Luckily, as soon as I walked in, Ian Snell was picking up a ball and tossed me ball #1.

Then, the cold spell began.  I didn’t get any more balls during the Pirates portion of batting practice.  The Cardinals came out.  Still nothing.  It was  5:50 and I headed to center field for the last part of batting practice.  Chris Duncan is the Cardinals best home run hitter in batting practice, so I was there waiting.

He hit a few home runs that came close to me.  One landed in an empty chair.  I was the only one running for it.  Some random guy sitting 2 rows behind the ball saw me running, and lazily got up and picked up the ball.
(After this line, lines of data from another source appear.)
DFT (r2SCAN) predicts that CoGe2 (Pnnm) (same cell size and shape as IrGe2) has a density of states within about 0.2 eV of the Fermi level of 0.360 states/eV per atom and a largest spin moment on one atom of 0.924 μB.
DFT (PBEsol) gives TaW3Mo3Al (R3) (on the lattice of TaNb3Mo3Al) a phonon-limited resistivity at 300 K of 57.2 μΩ cm.
DFT (r2SCAN) predicts that AgIn2PS2 (I-4m2) has a formation energy of -0.50 eV per atom.
Experiment gives unstrained ZnO (P63mc) a volume of 11.90 Å³/atom (293 K, diffraction). DFT (r2SCAN) gives ZnO (P3m1) ((0001) plane strained biaxially by +2.4%) a volume of 12.1 Å³ per atom.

Simulation summary

rhombohedral ordered In$_{0.5}$Al$_{0.5}$P$_{0.5}$As$_{0.5}$ (space group R3m, #160), +6.75% shear, axes [1$\bar{1}$00] and [0001] | GGA-PBE | average distance from each atom to its closest neighbor 2.493 Å | shortest center-to-vertex distance in the P coordination polyhedron 2.462 Å | longest P bond length in the first coordination shell 2.582 Å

It was 6:00 PM, and I had only one ball.  I was thinking to myself, “You really suck.  You’re the worst ballhawk in the entire stadium.”  Moments later, Duncan hit a ball into the 5th row of section 139.  I was in Section 141 and took off running.  Myself and a legendary ballhawk named Jim were both after the ball.  We both arrived at the same time, however I entered the row that the ball was in, and he was one row up.  I was able to snag the ball just in time to get ball #2.  A few seconds later, Duncan hit a ball to the same spot, except another row up.  Jim and I were off to the races again.  Again, I got to the ball a split second faster and got ball #3.  Walking back to my seat, I found an easter egg ball wedged between the cement and a seat back.  There was a lady sitting close by, so I casually walked over and picked up ball #4.  As soon as I picked the ball up, the Cardinals ran off the field, ending their batting practice.  Not a bad finish after being stuck on 1 ball for almost an hour.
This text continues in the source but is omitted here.